2014-04-29 Thread Brian Rogoff via Digitalmars-d

On Tuesday, 29 April 2014 at 14:01:44 UTC, logicchains wrote:
As someone who only occasionally uses D and Python, I just 
wanted to add as a datapoint that I find the D compilers an 
order of magnitude more agreeable than the Python interpreter. 
The thought that anybody could actually enjoy significant 
whitespace baffles me.


You must be perpetually perplexed then, because Haskell, Clean, 
F#, Nimrod and many other languages also use whiitespace to 
signify indentation.


The argument is roughly like this: if we accept that it would be 
a good thing if there was a universal indentation/code formatting 
standard that everyone followed (like gofmt for Go) then 
punctuation is redundant and the remaining question is whether 
the added punctuation helps or hinders readability on the whole. 
I'm guessing you find the lack of punctuation to hinder 
readability. I find that the opposite is true, and so enjoy 
reading such code more.


I'm also a frequent user of Python and my main issue with it is 
the lack of static typing, not the syntax. I'm a rather slapdash 
coder and I benefit greatly from a type system that gets in my 
way.

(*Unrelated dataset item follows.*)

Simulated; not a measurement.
{"formula": "CaCO3", "space_group": "R-3c", "property": "the thermal expansion, the Grüneisen parameter, and the volume and bulk modulus when warm", "method": {"name": "quasi-harmonic phonons, starting from the crystal as relaxed in r²SCAN", "program": "The DFT code; the learned potential PET-OMAD; the learned potential PET-MAD; the learned potential PET-OMat", "settings": {"functional": "r2SCAN", "axes": true}, "run_in": "r²SCAN", "by_quantity": ["bulk modulus: r²SCAN, Reuss's bound at 300 K", "Grüneisen parameter: r²SCAN, quasi-harmonic to first order, at 300 K", "heat capacity: r²SCAN, quasi-harmonic to first order, at constant pressure, with the electrons' part, if any, at 300 K", "linear thermal expansion: r²SCAN, quasi-harmonic to first order, at 300 K; a mean over directions"], "in_general": "Phonons at a few wavevectors are calculated with the crystal pulled and pushed, after relaxing it in the chosen functional. Grüneisen's relation gives the expansion, at the volume of 0 K. Further anharmonicity and magnetic disorder are left out. For 50 simple crystals at 300 K, PBEsol and r²SCAN were typically 5–10% off measurement, and one time in ten a quarter off (Adachi, 2009; Corruccini and Gniewek, 1961; others). The DFT code gives the forces and stresses. Our own scripts take the compliance and the phonons by finite differences, and sum over the modes. Learned potentials, on structures that they relaxed, usually guide the choice of wavevectors and swelling.", "caveats": ["Learned potentials only chose its wavevectors and screened its stability.", "This first-order formula was chosen here over the full quasi-harmonic one because it matched measured expansions better, and this crystal may have been among those compared."]}, "caution": "Some of these results are doubtful; see the notes after them.", "structure": {"cell": {"a": 5.003, "c": 16.97}, "sites": [["Ca", "6b", 0, 0, 0], ["C", "6a", 0, 0, 0.25], ["O", "18e", 0.2571, 0, 0.25]], "relaxed_in": "r²SCAN", "starting_structure": "a measured one from the Crystallography Open Database"}, "values": {"mean_linear_thermal_expansion_at_300_K_by_r²SCAN_in_10⁻⁶/K": 6.0, "mean_linear_thermal_expansion_from_300_to_1000_K_by_r²SCAN_in_10⁻⁶/K": null, "mean_Grüneisen_parameter_at_300_K_by_r²SCAN": 0.65, "thermal_pressure_coefficient_at_300_K_by_r²SCAN_in_MPa/K": 1.38, "Reuss_bulk_modulus_at_300_K_by_r²SCAN_in_GPa": "76.2 (and 79.2 at 0 K without vibrations)", "heat_capacity_at_constant_pressure_at_300_K_by_r²SCAN_in_J/(K·mol_of_atoms)": 16.0, "volume_at_300_K_with_vibrations_by_r²SCAN_in_Å³_per_atom": "12.39 (and 12.26 without them)", "mean_linear_thermal_expansion_at_300_K_in_the_full_quasi-harmonic_approximation_by_r²SCAN_in_10⁻⁶/K": 6.2, "share_of_the_positive_part_of_the_expansion_at_300_K_that_modes_with_a_negative_Grüneisen_parameter_cancel_by_r²SCAN_in_%": 36, "thermal_expansion_along_a_at_300_K_by_r²SCAN_in_10⁻⁶/K": -3.0, "thermal_expansion_along_b_at_300_K_by_r²SCAN_in_10⁻⁶/K": -3.0, "thermal_expansion_along_c_at_300_K_by_r²SCAN_in_10⁻⁶/K": 24.1, "lowest_thermal_expansion_in_any_direction_at_300_K_by_r²SCAN_in_10⁻⁶/K": -3.0, "highest_thermal_expansion_in_any_direction_at_300_K_by_r²SCAN_in_10⁻⁶/K": 24.1}, "notes_on_the_results": {"notes": ["Thermal expansion, quasi-harmonic to first order, in the DFT code with r²SCAN. The phonons are frozen waves at 3 special wavevectors, in supercells of up to 40 atoms, with the crystal pulled and pushed by up to 0.8%. As a check, a set that samples the zone more coarsely (2 special wavevectors, in supercells of up to 40 atoms) gives a mean coefficient of 5.8 × 10⁻⁶/K and a mean Grüneisen parameter of 0.62. Along an axis the two sets differ by up to 1.0. Both sets were chosen by the learned potentials PET-OMAD and PET-MAD, which give 2.6 and −6.4 × 10⁻⁶/K for the mean coefficient, on structures that the potentials relaxed and DFT didn't.", "At 300 K the mean linear coefficient is 6.0 × 10⁻⁶/K: −3.0 across c and 24.1 along c. The mean coefficient is 0.7 at 100 K, 4.6 at 200 K, 6.7 at 400 K, 7.1 at 500 K and 7.6 at 700 K. By 1000 K its length along an axis has changed by over 1.7%, beyond which this first-order theory isn't trusted. At face value, and if the crystal stays solid, it gives 7.9 at 1000 K, 8.1 at 1300 K and an average of 7.4 from 300 to 1000 K, which isn't counted as a result. The modes and the stiffness are kept as at 0 K, so a real crystal's coefficient usually rises further when hot.", "At 300 K the coefficient is the mean Grüneisen parameter, 0.65, times the heat capacity, 2.14 J/(K cm³), over three times the bulk modulus, 76.6 GPa by Reuss's bound, all at the volume that zero-point motion gives at 0 K. The first two multiply to the thermal pressure coefficient, by which the pressure rises at fixed volume: 1.38 MPa/K. The full quasi-harmonic approximation, which lets the crystal soften as it swells and here, as a simplification, takes each frequency as a straight line in the strain, gives 6.2 × 10⁻⁶/K, and in insulators tends to overshoot.", "The lowest third of the modes, at 138 cm⁻¹ on average and with 64% of their kinetic energy on O, have a Grüneisen parameter of −0.25, and add −1.2 × 10⁻⁶/K to the mean coefficient. For the middle third (369 cm⁻¹, 63% on O) those are 1.87 and 7.0, and for the highest (1117 cm⁻¹, 54% on O) 0.18 and 0.2. In the coarser set of wavevectors the parameters differ from these by up to 0.05, and the frequencies by up to 1%.", "Modes with a negative Grüneisen parameter, which stiffen as the crystal swells, take 3.3 × 10⁻⁶/K from the mean coefficient, which is 36% of what the rest adds. In the coarser set that share is 38%. They lie at 92 cm⁻¹ on average, with 65% of their kinetic energy on O.", "If the cell were held, the thermal pressure would grow by 0.74 across c and 1.74 along c, in MPa/K. The compliances that turn that into strain, at the volume of 0 K, are S₁₁ + S₁₂ = 7.09, S₁₃ = −4.73 and S₃₃ = 17.8 per TPa.", "Zero-point motion changes the static crystal's volume by +0.83%, and warming to 300 K by a further +0.23%, which makes 12.39 Å³ per atom. That takes the bulk modulus from the static crystal's 79.2 GPa to 76.2. The heat capacity at 300 K is 15.9 J/(K·mol of atoms) at constant volume, and 16.0 at constant pressure.", "The calculated modes' frequencies follow, in cm⁻¹ at the volume of 0 K, with each one's Grüneisen parameter under an even pressure in brackets. At q = (1/4, 0, 1/4), which stands for 25.0% of the zone: 54 (−2.13), 69 (−0.27), 105 (−2.01), 108 (−2.01), 135 (0.24), 135 (−0.65), 146 (1.31), 171 (1.00), 176 (0.66), 217 (1.66), 236 (2.15), 241 (1.34), 272 (2.10), 293 (2.10), 298 (2.51), 298 (2.52), 314 (2.14), 346 (1.65), 703 (0.25), 704 (0.26), 708 (0.26), 708 (0.27), 860 (−0.05), 864 (−0.05), 1092 (0.29), 1092 (0.30), 1424 (0.29), 1442 (0.31), 1455 (0.30), 1537 (0.30). At q = (0, 1/4, 5/4), which stands for 25.0% of the zone: 76 (−2.18), 97 (−0.56), 100 (−1.14), 117 (−0.82), 132 (1.28), 137 (0.05), 142 (0.93), 166 (0.20), 186 (1.07), 193 (1.33), 231 (1.68), 235 (1.77), 284 (2.52), 287 (2.22), 292 (2.62), 297 (2.59), 331 (1.77), 359 (1.43), 2 × 703 (0.25), 707 (0.26), 708 (0.26), 864 (−0.04), 865 (−0.04), 1092 (0.29), 1092 (0.30), 1419 (0.29), 1442 (0.28), 1447 (0.31), 1487 (0.29). At q = (1/4, 1/4, 3/4), which stands for 50.0% of the zone: 77 (−4.18), 89 (−2.26), 103 (−1.00), 121 (−0.45), 141 (0.15), 148 (0.13), 157 (0.39), 184 (0.85), 189 (1.08), 212 (1.93), 233 (1.65), 242 (1.37), 280 (2.49), 286 (1.89), 295 (2.56), 299 (2.39), 307 (2.37), 317 (1.96), 700 (0.25), 702 (0.26), 704 (0.27), 707 (0.27), 862 (−0.05), 863 (−0.05), 1092 (0.29), 1092 (0.30), 1438 (0.28), 1442 (0.28), 1482 (0.30), 1512 (0.30). Here q is in the reciprocal axes of the conventional cell.", "In DFT the crystal is stable at the wavevectors that were calculated, near the volume that zero-point motion gives it, and hasn't been tested elsewhere. It is stable throughout the zone in the learned potentials PET-OMAD, PET-MAD and PET-OMat, on structures that the potentials relaxed and DFT didn't. Left out are defects, melting and other changes of phase, and any anharmonicity beyond the modes' shift with strain."]}, "run_times": {"this_calculation": ["The learned potential PET-OMAD, relaxation, and quasi-harmonic phonons in supercells (10-atom unit cell): 60 s on 4 vCPUs (Intel Xeon).", "The learned potential PET-MAD, relaxation, and quasi-harmonic phonons in supercells (10-atom unit cell): 80 s on 4 vCPUs (Intel Xeon).", "The learned potential PET-OMat, relaxation, and quasi-harmonic phonons in supercells (10-atom unit cell): 62 s on 4 vCPUs (Intel Xeon).", "r²SCAN single point, 12 runs (10 atoms, 196 k-points): 4 to 5 s each on 4 vCPUs (AMD EPYC), summing to 55 s.", "r²SCAN single point, 192 runs (40 atoms): from 9 s (18 k-points) to 52 s (24 k-points) on 16 vCPUs, summing to 54 min.", "Together these used 15 vCPU-hours."]}}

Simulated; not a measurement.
{"formula": "VCoSn", "space_group": "F-43m", "property": "shifts of the vibrations at Γ with pressure", "method": {"name": "harmonic modes at Γ, from force constants by perturbation theory in r²SCAN, in cells with 2% less and more volume, with the shape and atoms relaxed", "program": "The DFT code, with our own scripts for the modes and their slopes", "known_error": "In our tests on 14 insulators without moments, half of 62 measured slopes, all under 10 cm⁻¹ per GPa, were met within 0.4, and nine in ten within 1.1."}, "notes": ["A Grüneisen parameter is −d ln ν/d ln V, and a slope is that times the frequency over the bulk modulus, both at zero pressure and 0 K.", "Polar modes are taken at their transverse frequencies.", "In our tests, two codes' Grüneisen parameters differed by up to 0.15 for lines above 170 cm⁻¹, and mostly by up to 0.4 for those from 90 to 150, and none under 90 was compared.", "The values leave out spin–orbit coupling.", "The remaining notes are on the crystal's structure and ground state.", "r²SCAN puts the magnetic metals Cr, Fe and Co too low in energy beside many of their compounds, so one that has been made can seem unstable, most of all where that element is among its competing phases.", "In an intermetallic compound, boride, carbide or silicide of a transition metal, the gap in r²SCAN can be too wide as well as too narrow."], "values": {"highest_mode_slope_cm-1_per_GPa": 2.9, "highest_mode_gruneisen_parameter": 1.79, "least_gruneisen_parameter_of_modes_from_50_cm-1": 1.79, "modes": [{"frequency_cm-1": 227, "symmetry": "T2", "allowed_in": "Raman and infrared", "gruneisen_parameter": 1.96, "slope_cm-1_per_GPa": 2.7, "kinetic_energy_and_motion": "V 70%, Sn 30%"}, {"frequency_cm-1": 266, "symmetry": "T2", "allowed_in": "Raman and infrared", "gruneisen_parameter": 1.79, "slope_cm-1_per_GPa": 2.9, "kinetic_energy_and_motion": "Co 74%, Sn 18%"}], "bulk_modulus_GPa": 163}, "structure": {"cell": {"a": 5.762}, "sites": [["V", "4a", 0, 0, 0], ["Co", "4c", 0.25, 0.25, 0.25], ["Sn", "4b", 0.5, 0.5, 0.5]], "relaxed_in": "r²SCAN", "starting_structure": "a calculated one from the Alexandria database"}, "ground_state": {"method": "r²SCAN", "program": "dft", "energy_above_hull_meV_per_atom": 11, "magnetic_order": "none"}, "notes_on_the_results": {"notes": ["A separate calculation of its harmonic spectrum, by frozen waves, found no imaginary mode at its own wavevectors."]}, "run_times": {"this_property": ["r²SCAN relaxation in a fixed cell, 3 runs (3 atoms, 9×9×9 k-mesh, 1 step): 8 to 9 s each on 4 vCPUs (AMD EPYC), summing to 25 s.", "r²SCAN DFPT Γ-point phonons with their ground state, 3 runs (3 atoms, 8×8×8 k-mesh): 16 s each on 4 vCPUs (Intel Xeon), summing to 48 s.", "Together these used 4.9 vCPU-minutes."]}}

The same is true of most Lisps too; I'm fine with the 
syntax, but I suffer from the lack of static typing.


BTW, there is even a surface syntax for D2, 
https://github.com/pplantinga/delight, which uses indentation, 
though I have to say that I dislike the separation of function 
and procedure a lot.


Re: Discusssion on the Discussion of the Design for a new GC

2014-04-24 Thread Brian Rogoff via Digitalmars-d

On Thursday, 24 April 2014 at 06:10:00 UTC, Rainer Schuetze wrote:

On 23.04.2014 20:35, Messenger wrote:
What is the state of Rainer Schütze's precise gc? Duplication 
of effort

and all that.


The implementation relies on correct RTInfo generation, but 
that still doesn't work as this pull request is sitting there 
for 8 months now without getting much review: 
https://github.com/D-Programming-Language/dmd/pull/2480


So this PR is the main blocker to a working heap-precise GC?

Given all of the talk and energy spent around the GC issue I'd 
have thought this would be on some super duper high priority fast 
path for inclusion. Nothing wrong with other GC projects but this 
seems like the lowest hanging fruit.



Coincidentally, I updated the PR just a couple of days ago.